This cannot be real. This could not have been Michael's fate. He was so young. He had his whole life ahead of him. This could not have happened. I am still in so much shock. I so desperately want this to just be a horrific dream. I don't want to walk this path of life without Michael. He is such an amazing man. How can this be possible?
Michael and I had a big discussion about him getting a motorcycle. I told him how I felt. That it scared me to death and if something were to happen to him, I don't know what I would do. I told him that everyone I know who has ridden a motorcycle has been hurt by them. I told him that he was an adult and I was not going stop him from being happy. Did I seal his fate when I didn't put up a fight? He did everything right though. He took 2 safety courses. He took really good care of his bike. He was always wearing his helmet and gloves. He never went 10 mph over the speed limit. He was as safe as you could be on one of those things. How did this happen?!
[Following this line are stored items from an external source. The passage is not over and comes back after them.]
Calculated properties

HfZr3Se2S6 [C2] / LDA (remark: doubtful: the cell and its end members may not have kept one structure) / mixing energy relative to HfZr3S8 and HfZr3Se8 in the C222 structure 11.09 meV per atom
monoclinic HfZr3Se7S [C2] / PBE (remark: doubtful: it includes the strain energy of another functional's geometry) / mixing energy relative to HfZr3S8 and HfZr3Se8 in the C222 structure -3.416 meV per atom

First-principles data

| compound | space group | case | method | result |
|---|---|---|---|---|
| monoclinic MnFe5Sn2Ge2 | Cm, monoclinic | +3% uniaxial deformation along [100], cell otherwise fixed | MACE-MPA-0 (machine-learned potential) | strain energy E_s 6.262 meV atom⁻¹; uniaxial stress (tension positive) 4.221 GPa |
| trigonal Mg2ZnO3 | P-3m1, trigonal | - | HSE06@PBE | theoretical band gap E_g 5.01 eV |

Why aren't there time machines?
Why didn't I tell him to take his car because it looked like it was going to rain that day?
Why did I have to ask him to feed the dogs?
Maybe, just maybe it would have put him 5 minutes ahead of that reckless old man.
Why was that man driving?
Why us? We were good. Our marriage was at its best. We were more in love than ever.
Why does it have to be like this?
I never want Michael to be a distant memory. Just something that I think about from time to time.
Oh God... please just give me peace.